Tom Waits
Mule Variations
Epitaph
Tom Waits began his musical career some 20-odd years ago singing woeful, drunken bar croonery.
These early songs are quirky, half-comedy sketches about the weather conditions in his living room
and drunken pianos.
Somewhere in the mid '80s, though, his approach started getting scarier both lyrically and
musically. Themes changed to dark, underground worlds where every hobo has a song and the devil
is waiting just around the corner with a contract in his hand. Pulse-raising rhythms hammered out
on hub caps and oil drums like those on Bone Machine's "In the Colosseum" and
Swordfishtrombones’ "Underground" are enough to shake even the most firmly affixed dentures.
These "experimental" albums are all sprinkled with romantic, sometimes even sweet
numbers like "Innocent When You Dream" from Franks Wild Years (1987) or "Hang Down Your Head"
from’s Rain Dogs (1985). But even these songs have a bassy, syrupy-thick feel. Like if you
listen real hard, you can hear the upright bass making the snare rattle just a little.

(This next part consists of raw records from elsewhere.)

DFT results

Compound & Space group & System & Method & Remark & Result & experiment \\
\hline
Mg4Zn4S5Se3 & R3m & -3% biaxial strain in the (0001) plane & DFT-PBEsol & - & direction-averaged hole mass m$_{h}$ (harmonic mean) 0.539 m0; E(ε) − E(0) 15.14 meV atom⁻¹; mean in-plane stress (negative in compression) -3.712 GPa & - \\
hexagonal manganese telluride (MnTe) & P6$_{3}$/mmc, #194 & under biaxial strain of -0.5% in the (0001) plane & DFT-PBEsol & doubtful & length of lattice vector c 6.214 angstrom & unstrained MnTe (NiAs type, P63/mmc): a = 4.12, c = 6.69 Å \\
In2GaP2As & P3m1 & +3% biaxial strain in the (10-10) plane & DFT-PBEsol & - & length of lattice vector c 10.41 angstrom; crystal density 4.739 g/cm^3; average distance from each atom to its closest neighbor 2.512 angstrom; shortest As nearest-neighbour distance 2.496 angstrom; distance from As to its farthest first-shell neighbor 2.605 angstrom; strain along the (10$\bar{1}$0) plane normal -2.099 % & - \\
Mn6AuAlC2 & P4/mmm & on the lattice of Mn6CuAlC2 & DFT-PBEsol & - & electronic DOS in a window of about ±0.2 eV centered on the Fermi energy 0.657 states/eV per atom; spin polarization near E$_{F}$ -9.32 %; maximum spin magnetic moment on a single atom 2.436 Bohr magnetons & - \\
tetragonal WCoSi$_{4}$ (tungsten cobalt silicide) & P4/mmm, #123 & - & DFT-PBE & - & formation energy from the elements -0.2 eV atom⁻¹ & - \\
trigonal CHf$_{3}$N$_{2}$ & P$\bar{3}$m1, #164 & (0001)-plane biaxial strain: +1.6%, cell clamped out of plane & DFT-PBEsol & - & theoretical energy band gap 0.0 eV & - \\
Hf3TiO8 & P2/m & - & MACE-MPA-0 (machine-learned potential) & - & average volume per atom 12 Å^3/atom & - \\
trigonal NbS$_{2}$Te$_{2}$W & P3m1, #156 & +1% strain along the [1$\bar{1}$00] axis, no transverse cell relaxation & DFT (LDA) & - & electronic DOS in a window of about ±0.2 eV centered on the Fermi energy 0.646 states/eV per atom & - \\
GaIn$_{2}$Sb$_{3}$Te$_{9}$ & - & 2D form & DFT-PBEsol & doubtful & E$_{vac}$ − E$_{CBM}$ 4.7 eV & - \\
HfZrSi4 & Pmma & -0.5% biaxial strain in the (010) plane & PET-OMAD-S (machine-learned potential) & - & average volume per atom 16 Å^3/atom & - \\
orthorhombic ScPb$_{2}$NbO$_{6}$ (scandium lead niobium oxide) & Amm2, #38 & - & r2SCAN0 & - & theoretical energy band gap 4.9 eV & ScPb2NbO6 (alloy, Pm-3m): band gap = 3.2 eV (optical absorption edge) \\
orthorhombic GeO$_{6}$Si$_{2}$ & C222, #21 & - & DFT-PBE & - & electron effective mass m* 0.54 m0 & - \\
hexagonal BGaNSb & P$\bar{6}$m2, #187 & - & DFT-PBEsol & doubtful: it includes the strain energy of another functional's geometry & formation energy from the elements 0.6 eV atom⁻¹ & - \\
C15 ZrMn2 & Fd-3m & - & DFT-PBE & - & electronic DOS in a window of about ±0.2 eV centered on the Fermi energy 1.078 states/eV per atom; spin polarization near E$_{F}$ 41.83 %; maximum spin magnetic moment on a single atom 0.926 Bohr magnetons & - \\
tetragonal intermetallic RuNiAl$_{2}$ & P4/mmm, #123 & under biaxial strain of -1% in the (110) plane & DFT-PBEsol & - & unit-cell edge length a 2.965 angstrom; length of lattice vector c 5.616 angstrom; crystal density 7.189 g/cm^3; average distance from each atom to its closest neighbor 2.507 angstrom; shortest Al nearest-neighbour distance 2.505 angstrom; distance from Al to its farthest first-shell neighbor 2.965 angstrom & - \\
trigonal PbSi$_{5}$ (lead silicide) & P3m1, #156 & - & DFT (LDA) & - & average volume per atom 22 Å^3/atom & - \\
trigonal InGaAlN$_{3}$ (indium gallium aluminum nitride) & P3m1, #156 & - & rSCAN & - & average volume per atom 12 Å^3/atom & - \\
hexagonal arsenic monosulfide (AsS) & P6$_{3}$mc, #186 & - & r2SCAN+D3(BJ) & - & average volume per atom 24 Å^3/atom & AsS (P21/c): volume = 24.95 Å³/atom (293 K, diffraction) \\
orthorhombic NaSrTa$_{2}$O$_{6}$ (sodium strontium tantalum oxide) & Cmmm, #65 & under biaxial strain of -2% in the (001) plane & DFT-PBEsol & - & average volume per atom 12 Å^3/atom & - \\
Fe3CoMn3 & Cm & -1% biaxial strain in the (100) plane & DFT-PBEsol & doubtful & distance from Mn to its farthest first-shell neighbor 2.448 angstrom; strain along the (100) plane normal 1.001 % & - \\
trigonal Al$_{3}$As$_{2}$P & P3m1, #156 & - & DFT-PBE & - & crystal density 3.202 g/cm^3; average distance from each atom to its closest neighbor 2.431 angstrom; unit-cell edge length a 4.000 angstrom; length of lattice vector c 9.798 angstrom; average Al-site bond length (4 nearest neighbors) 2.450 angstrom & - \\
hexagonal intermetallic CoAg & P6$_{3}$/mmc, #194 & with the lattice vectors of CoPd & DFT-PBEsol & - & electronic DOS in a window of about ±0.2 eV centered on the Fermi energy 1.138 states/eV per atom; avg. Fermi velocity v$_{F}$ 2.955 10⁵ m/s; spin polarization near E$_{F}$ -74.36 %; maximum spin magnetic moment on a single atom 1.662 Bohr magnetons & - \\
In2Al4N5P & P3m1 & +1% biaxial strain in the (0001) plane & PET-MAD-S 1.6 (machine-learned potential) & - & average volume per atom 14 Å^3/atom & - \\
NiAs-type chromium antimonide & P6$_{3}$/mmc, #194 & relaxed from Pnma & DFT-PBE & - & formation energy from the elements 0.1 eV atom⁻¹ & formation enthalpy = -6 kJ/mol (give or take 0.028, at 298 K, by direct synthesis calorimetry) \\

It’s been six years since Waits released The Black Rider, the oft-overlooked stage/musical
interpretation of the William S. Burroughs novel by the same name. And most of that was recorded well
before its 1993 release date. That places 1992’s Bone Machine as his most recent full-length
release. In those seven years, something has changed. Things are smoother, clearer, cleaner and more
hopeful. Mule Variations is actually less a variation and more a hybrid of his earlier
lounge repertoire and his more recent burlesque infatuations.
If Mule Variations is any indication of what Mr. Waits is interested in these days,
it would seem his obsession with all things percussive has taken a back seat to a new love for Alan
Lomax-style "American Primitive" arangements with generally very spare and down-home-ish
instrumentation. The piano is more pervasive on this album than on any since One from the Heart (1982).
Slamming dressers and xylophones are nowhere to be found.
Production on The Mule Variations is a prime example of what happens when you try to pull
an old, warm analog sound out of super-high-fidelity, digital equipment. It sounds fake. The only
exceptions to this on this record are "Get Behind The Mule" and "Eyeball Kid." Charlie
Musselwhite — who plays harp on a few numbers — and Ralph Carney — who plays all forms of sax
and horns — are blessings here, adding layers of sonic dirt which help round some of the crisp,
digital edges.
As much as the spoken word piece, "What’s He Building in There?" is creepy and
sonically bountiful, it’s really just a rehashing of the even-more-haunting "The Ocean Doesn’t
Want Me Today," from Bone Machine. The waist-deep soul we've come to expect over the past
15 years is teetering dangerously close to what some blues musicians back in the '60s used to call
"plastic soul," in reference to Mick Jagger and company.
This album, though fresh and warm in spots, appears to be mostly a collection of reworked older
ideas and pasted together pieces and parts, rather than the dense, majestic trainwrecks of which we
all know Waits is capable. Out of all the directions Waits could have gone, this is the least
satisfying. Bone Machine and The Black Rider were a one-two puch to the music world.
Mule Variations is more like an arm-wrestling match with Mom.